(EXCERPT TO READ Opens)

Advanced Training on Healthy Forests

This advanced training reviews the need for approaches to remove and sequester carbon from the air, the role trees and forests can play, and the other benefits that those solutions provide as part of CCL's policy agenda.  Please also see our Introductory Training on this topic.

Background on the need for carbon sequestration

We can think of Earth’s atmosphere like a bathtub, and greenhouse gases are equivalent to the water filling the tub. The tub is already overflowing and beginning to cause increasing damage to the floor and the rest of the bathroom as the water spreads, like the worsening extreme weather damages resulting from Earth’s rapidly changing climate.

To limit the damage, there are two main categories of solutions. First, we need to rapidly turn down (and eventually turn all the way off) the faucet. That will mainly involve phasing out the emissions from fossil fuels by building a clean energy economy. Second, we need to drain water from the bathtub. That’s where removing carbon from the atmosphere and sequestering it in natural and artificial technological “sinks” comes in. Trees and forests are a key example of natural carbon removal and sequestration:

It’s also critical to understand that many climate advocates are wary that carbon sequestration efforts will distract from measures to reduce emissions, or that carbon polluters will use them as an excuse to continue burning fossil fuels. The latest Intergovernmental Panel on Climate Change (IPCC) report was very clear that carbon removal and sequestration measures “cannot compensate for delayed emissions reductions.” Meeting the Paris targets will require both maximal emissions reductions and maximal carbon removal and sequestration efforts.

How much carbon sequestration is needed?

Removing at least 10 billion tons (gigatons, or Gt) of carbon dioxide from the atmosphere per year by 2050 is a reasonable ballpark target, as discussed below. 

The IPCC report noted that carbon removal and sequestration can serve three purposes over different timescales:

• In the short term, it can reduce net human greenhouse gas emissions. 
• In the medium term, the IPCC noted that “the deployment of carbon dioxide removal to counterbalance hard-to-abate residual emissions is unavoidable if net zero CO₂ or GHG emissions are to be achieved.” These hard-to-eliminate emissions include certain industrial activities, agricultural practices and long-distance transport.
• In the long term, it can draw down the amount of carbon in the atmosphere to gradually reduce global temperatures to safer levels.

In a 2019 report, the National Academy of Sciences estimated that more than 10 Gt of greenhouse gases come from sources that will probably be very difficult or expensive to eliminate. So, since meeting the Paris targets of limiting global warming to less than 2°C above pre-industrial temperatures and ideally close to 1.5°C will require reaching net zero emissions somewhere between 2040 and 2080, 10 Gt of carbon dioxide removal and sequestration per year by 2050 is a reasonable global target.

Nationally, a 2022 study in Science suggested that to meet its 2030 Paris commitment, the U.S. would need to boost its annual natural carbon dioxide removal and sequestration from about 790 million tons (Mt) today to between 860 Mt and 1.16 Gt over the next 8 years (a 7–50% increase). The analysis found that most of that increase would likely come from trees, whose growth currently accounts for 95% of U.S. annual carbon removal and sequestration.

(EXCERPT TO READ Closes)

_QUESTIONS ON THE MATERIAL_:
a) List the three kinds of hard-to-eliminate emissions that the training text on healthy forests names in its bullet beginning "In the medium term".
b) Use the training text on healthy forests to answer these questions, marking each answer with the same numeral.
(i) To what household object is Earth's atmosphere compared?
(ii) Which body estimated in a 2019 report that more than 10 Gt of greenhouse gases come from sources that will probably be very difficult or expensive to eliminate?
(iii) What percentage of U.S. annual carbon removal and sequestration does the growth of trees currently account for?

(DATASET EXCERPTS Opens)

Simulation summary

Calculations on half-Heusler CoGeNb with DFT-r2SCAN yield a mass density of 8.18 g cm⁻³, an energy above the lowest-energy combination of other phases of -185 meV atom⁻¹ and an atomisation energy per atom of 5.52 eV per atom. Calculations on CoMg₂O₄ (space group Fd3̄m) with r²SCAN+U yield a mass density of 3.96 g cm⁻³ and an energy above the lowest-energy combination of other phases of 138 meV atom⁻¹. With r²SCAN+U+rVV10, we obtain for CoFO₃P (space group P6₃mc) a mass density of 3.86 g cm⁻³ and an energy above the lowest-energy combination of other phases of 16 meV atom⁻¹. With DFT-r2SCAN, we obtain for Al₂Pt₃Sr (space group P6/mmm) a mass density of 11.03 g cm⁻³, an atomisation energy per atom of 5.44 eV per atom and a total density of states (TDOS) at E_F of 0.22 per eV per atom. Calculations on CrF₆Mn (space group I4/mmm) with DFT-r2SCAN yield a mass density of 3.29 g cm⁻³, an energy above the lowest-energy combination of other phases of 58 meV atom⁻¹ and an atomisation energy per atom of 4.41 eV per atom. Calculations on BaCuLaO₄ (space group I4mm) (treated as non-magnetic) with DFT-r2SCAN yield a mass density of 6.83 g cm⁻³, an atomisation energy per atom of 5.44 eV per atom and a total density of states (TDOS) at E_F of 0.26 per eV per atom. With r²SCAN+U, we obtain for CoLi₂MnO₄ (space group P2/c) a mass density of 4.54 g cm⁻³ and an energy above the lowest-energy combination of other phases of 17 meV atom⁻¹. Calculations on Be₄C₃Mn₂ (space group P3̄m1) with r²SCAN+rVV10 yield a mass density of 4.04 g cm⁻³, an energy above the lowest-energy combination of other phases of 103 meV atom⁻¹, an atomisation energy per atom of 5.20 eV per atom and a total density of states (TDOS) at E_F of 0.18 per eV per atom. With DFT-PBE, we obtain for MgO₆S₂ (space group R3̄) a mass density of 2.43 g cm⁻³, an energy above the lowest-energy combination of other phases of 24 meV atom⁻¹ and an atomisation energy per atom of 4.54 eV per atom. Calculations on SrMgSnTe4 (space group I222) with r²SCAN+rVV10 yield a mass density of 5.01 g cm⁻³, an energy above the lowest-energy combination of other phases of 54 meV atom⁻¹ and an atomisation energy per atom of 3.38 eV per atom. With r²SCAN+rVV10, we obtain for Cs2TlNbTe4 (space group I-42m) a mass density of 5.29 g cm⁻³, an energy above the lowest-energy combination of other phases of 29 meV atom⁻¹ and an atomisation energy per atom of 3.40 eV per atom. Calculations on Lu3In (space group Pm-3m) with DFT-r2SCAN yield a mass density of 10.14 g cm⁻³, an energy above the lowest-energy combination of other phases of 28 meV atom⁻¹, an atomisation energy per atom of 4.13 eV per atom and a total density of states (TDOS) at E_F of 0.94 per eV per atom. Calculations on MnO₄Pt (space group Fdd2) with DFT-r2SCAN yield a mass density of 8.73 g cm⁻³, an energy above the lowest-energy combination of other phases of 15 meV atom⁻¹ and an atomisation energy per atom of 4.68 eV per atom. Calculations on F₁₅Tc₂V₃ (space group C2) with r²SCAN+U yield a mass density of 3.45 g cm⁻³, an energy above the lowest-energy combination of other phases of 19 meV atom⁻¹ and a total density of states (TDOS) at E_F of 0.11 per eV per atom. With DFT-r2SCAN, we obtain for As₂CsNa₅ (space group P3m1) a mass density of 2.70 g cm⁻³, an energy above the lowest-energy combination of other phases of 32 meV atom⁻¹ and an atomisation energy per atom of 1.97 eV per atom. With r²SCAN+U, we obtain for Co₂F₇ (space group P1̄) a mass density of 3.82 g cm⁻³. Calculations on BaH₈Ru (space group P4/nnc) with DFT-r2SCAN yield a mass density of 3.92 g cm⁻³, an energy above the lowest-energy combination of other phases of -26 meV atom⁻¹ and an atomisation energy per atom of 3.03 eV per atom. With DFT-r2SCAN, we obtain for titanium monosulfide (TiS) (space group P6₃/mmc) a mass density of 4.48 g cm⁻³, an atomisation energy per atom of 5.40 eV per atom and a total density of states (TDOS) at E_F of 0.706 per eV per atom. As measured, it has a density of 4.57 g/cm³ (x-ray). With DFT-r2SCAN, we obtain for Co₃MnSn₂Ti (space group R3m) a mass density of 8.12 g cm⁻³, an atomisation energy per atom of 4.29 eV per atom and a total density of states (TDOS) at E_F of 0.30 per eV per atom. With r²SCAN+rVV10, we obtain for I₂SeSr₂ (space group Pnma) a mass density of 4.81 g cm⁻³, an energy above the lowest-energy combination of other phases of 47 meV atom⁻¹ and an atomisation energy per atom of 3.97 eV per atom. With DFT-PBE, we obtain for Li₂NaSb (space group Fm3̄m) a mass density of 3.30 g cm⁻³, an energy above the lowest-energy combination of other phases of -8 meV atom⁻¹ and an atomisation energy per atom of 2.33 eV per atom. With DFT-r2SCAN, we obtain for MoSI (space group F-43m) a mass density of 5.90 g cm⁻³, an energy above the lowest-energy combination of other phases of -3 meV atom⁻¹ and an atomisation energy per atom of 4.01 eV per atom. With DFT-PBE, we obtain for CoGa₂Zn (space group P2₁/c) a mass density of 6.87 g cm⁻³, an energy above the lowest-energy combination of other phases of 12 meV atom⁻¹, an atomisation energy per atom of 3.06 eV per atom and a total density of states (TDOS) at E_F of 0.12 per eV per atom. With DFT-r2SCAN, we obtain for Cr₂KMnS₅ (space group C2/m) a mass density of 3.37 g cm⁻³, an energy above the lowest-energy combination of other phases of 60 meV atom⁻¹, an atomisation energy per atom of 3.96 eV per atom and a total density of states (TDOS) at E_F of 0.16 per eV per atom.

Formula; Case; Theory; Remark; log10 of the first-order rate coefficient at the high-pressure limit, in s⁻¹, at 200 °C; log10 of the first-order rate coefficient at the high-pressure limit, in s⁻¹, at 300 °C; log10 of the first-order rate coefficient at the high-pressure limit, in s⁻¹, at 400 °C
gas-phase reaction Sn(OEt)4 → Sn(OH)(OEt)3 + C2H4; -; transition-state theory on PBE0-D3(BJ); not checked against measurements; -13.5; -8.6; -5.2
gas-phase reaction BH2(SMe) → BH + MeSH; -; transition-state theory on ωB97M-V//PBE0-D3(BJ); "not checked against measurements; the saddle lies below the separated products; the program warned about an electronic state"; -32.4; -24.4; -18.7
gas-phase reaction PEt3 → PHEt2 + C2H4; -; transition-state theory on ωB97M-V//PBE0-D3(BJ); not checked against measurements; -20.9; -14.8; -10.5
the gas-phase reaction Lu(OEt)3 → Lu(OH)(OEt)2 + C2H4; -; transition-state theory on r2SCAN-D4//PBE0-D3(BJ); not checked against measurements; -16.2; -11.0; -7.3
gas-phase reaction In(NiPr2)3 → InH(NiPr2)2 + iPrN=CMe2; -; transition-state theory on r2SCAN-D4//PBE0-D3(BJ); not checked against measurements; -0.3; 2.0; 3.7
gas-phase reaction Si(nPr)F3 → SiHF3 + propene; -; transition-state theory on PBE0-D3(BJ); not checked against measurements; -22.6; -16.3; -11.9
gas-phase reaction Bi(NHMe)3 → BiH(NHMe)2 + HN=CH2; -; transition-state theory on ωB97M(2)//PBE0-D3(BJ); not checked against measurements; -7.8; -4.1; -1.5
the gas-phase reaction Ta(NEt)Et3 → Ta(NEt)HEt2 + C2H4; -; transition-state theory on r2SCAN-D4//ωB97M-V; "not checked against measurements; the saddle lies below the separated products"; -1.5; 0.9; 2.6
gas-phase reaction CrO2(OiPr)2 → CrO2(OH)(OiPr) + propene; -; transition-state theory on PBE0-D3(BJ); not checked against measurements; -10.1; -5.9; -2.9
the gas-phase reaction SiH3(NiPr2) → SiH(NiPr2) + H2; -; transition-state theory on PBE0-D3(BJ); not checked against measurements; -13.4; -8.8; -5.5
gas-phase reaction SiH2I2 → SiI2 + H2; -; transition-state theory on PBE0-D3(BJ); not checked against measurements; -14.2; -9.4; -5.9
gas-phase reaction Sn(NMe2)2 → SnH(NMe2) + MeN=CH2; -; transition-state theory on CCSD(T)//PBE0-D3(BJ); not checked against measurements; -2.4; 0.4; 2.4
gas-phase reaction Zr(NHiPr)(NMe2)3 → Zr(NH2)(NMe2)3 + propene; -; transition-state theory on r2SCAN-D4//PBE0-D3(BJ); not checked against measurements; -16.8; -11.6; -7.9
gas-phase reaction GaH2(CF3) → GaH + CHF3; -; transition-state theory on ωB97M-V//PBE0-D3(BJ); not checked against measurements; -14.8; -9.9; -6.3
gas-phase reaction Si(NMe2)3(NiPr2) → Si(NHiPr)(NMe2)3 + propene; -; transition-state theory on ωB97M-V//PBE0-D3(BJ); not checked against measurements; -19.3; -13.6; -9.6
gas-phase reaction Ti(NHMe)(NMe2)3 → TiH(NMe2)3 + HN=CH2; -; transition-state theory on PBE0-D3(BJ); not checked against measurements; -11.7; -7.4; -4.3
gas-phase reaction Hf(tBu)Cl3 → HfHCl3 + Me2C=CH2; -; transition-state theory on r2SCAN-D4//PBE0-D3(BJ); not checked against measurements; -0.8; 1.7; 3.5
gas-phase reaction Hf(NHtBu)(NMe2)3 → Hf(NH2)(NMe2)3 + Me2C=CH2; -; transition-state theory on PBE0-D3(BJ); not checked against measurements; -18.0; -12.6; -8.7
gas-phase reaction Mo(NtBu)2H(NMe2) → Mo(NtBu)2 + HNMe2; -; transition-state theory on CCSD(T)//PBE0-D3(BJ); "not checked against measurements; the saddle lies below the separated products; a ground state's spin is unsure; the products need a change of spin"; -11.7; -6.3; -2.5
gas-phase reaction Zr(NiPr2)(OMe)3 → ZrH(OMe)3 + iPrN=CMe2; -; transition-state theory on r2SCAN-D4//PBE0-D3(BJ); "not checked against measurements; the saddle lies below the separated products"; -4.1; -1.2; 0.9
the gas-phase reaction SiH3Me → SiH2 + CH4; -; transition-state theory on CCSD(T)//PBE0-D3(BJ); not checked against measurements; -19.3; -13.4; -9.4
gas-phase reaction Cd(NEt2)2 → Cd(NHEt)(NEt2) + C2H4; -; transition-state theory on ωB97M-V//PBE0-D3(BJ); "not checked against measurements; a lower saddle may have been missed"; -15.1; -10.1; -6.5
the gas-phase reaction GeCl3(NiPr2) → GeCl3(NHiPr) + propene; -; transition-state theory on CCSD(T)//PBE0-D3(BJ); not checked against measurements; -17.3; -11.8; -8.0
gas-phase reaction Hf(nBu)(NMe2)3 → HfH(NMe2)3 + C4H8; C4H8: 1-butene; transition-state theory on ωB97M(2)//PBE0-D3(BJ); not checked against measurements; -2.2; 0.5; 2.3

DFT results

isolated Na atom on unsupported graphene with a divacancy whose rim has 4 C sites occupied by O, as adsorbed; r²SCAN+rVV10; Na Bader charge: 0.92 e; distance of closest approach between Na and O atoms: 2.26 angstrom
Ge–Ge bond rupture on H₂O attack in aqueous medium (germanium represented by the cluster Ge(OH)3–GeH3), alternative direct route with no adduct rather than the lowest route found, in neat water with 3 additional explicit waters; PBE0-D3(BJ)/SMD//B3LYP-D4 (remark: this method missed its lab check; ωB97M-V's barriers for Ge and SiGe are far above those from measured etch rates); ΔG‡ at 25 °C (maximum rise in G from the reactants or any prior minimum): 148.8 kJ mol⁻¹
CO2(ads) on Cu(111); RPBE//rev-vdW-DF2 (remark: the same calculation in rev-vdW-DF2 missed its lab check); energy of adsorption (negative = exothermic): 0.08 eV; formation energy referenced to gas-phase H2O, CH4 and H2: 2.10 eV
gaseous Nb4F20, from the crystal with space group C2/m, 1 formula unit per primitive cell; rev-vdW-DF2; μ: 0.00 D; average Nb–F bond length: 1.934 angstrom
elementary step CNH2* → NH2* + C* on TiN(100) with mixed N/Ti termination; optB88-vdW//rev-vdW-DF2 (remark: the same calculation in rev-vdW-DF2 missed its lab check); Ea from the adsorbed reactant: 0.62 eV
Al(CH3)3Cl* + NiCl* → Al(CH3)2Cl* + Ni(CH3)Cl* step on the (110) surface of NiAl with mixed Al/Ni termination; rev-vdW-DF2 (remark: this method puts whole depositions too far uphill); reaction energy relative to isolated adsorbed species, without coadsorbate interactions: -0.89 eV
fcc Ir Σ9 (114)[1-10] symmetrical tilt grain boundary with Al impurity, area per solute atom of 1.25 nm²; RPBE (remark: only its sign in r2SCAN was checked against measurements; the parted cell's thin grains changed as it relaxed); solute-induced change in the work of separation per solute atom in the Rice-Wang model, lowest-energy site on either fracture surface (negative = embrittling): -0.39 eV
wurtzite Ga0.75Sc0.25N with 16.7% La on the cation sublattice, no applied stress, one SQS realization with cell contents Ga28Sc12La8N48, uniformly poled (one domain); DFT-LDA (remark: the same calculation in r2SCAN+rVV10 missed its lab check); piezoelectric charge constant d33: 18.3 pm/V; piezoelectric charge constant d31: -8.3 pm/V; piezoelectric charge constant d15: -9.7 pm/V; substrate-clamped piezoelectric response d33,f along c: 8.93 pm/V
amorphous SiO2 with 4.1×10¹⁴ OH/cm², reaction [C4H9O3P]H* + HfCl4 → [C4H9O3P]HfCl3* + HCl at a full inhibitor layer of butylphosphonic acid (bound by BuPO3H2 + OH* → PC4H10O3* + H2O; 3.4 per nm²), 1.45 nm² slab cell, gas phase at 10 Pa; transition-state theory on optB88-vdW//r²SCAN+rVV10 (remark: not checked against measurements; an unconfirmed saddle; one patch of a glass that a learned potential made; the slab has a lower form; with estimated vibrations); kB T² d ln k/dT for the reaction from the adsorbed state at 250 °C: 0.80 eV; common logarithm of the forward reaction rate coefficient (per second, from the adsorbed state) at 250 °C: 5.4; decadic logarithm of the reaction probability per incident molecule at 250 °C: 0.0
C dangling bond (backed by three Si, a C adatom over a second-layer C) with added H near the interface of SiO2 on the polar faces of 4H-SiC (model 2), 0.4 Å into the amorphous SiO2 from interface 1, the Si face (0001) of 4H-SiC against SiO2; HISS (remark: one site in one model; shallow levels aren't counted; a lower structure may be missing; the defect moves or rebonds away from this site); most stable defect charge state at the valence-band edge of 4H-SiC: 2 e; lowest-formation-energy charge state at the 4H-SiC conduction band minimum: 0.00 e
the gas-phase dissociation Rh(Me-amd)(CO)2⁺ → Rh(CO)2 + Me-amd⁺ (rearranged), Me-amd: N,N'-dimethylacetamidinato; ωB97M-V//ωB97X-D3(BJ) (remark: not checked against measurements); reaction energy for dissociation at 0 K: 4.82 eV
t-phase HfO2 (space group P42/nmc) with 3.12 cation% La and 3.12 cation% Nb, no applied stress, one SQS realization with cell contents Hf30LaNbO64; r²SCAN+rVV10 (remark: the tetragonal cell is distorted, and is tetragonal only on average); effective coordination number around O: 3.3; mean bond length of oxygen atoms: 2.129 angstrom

(DATASET EXCERPTS Closes)

_RESPONSES PER TASK_:
a)
- Certain industrial activities
- Agricultural practices
- Long-distance transport

b)
(i) A bathtub
(ii) The National Academy of Sciences
(iii) 95%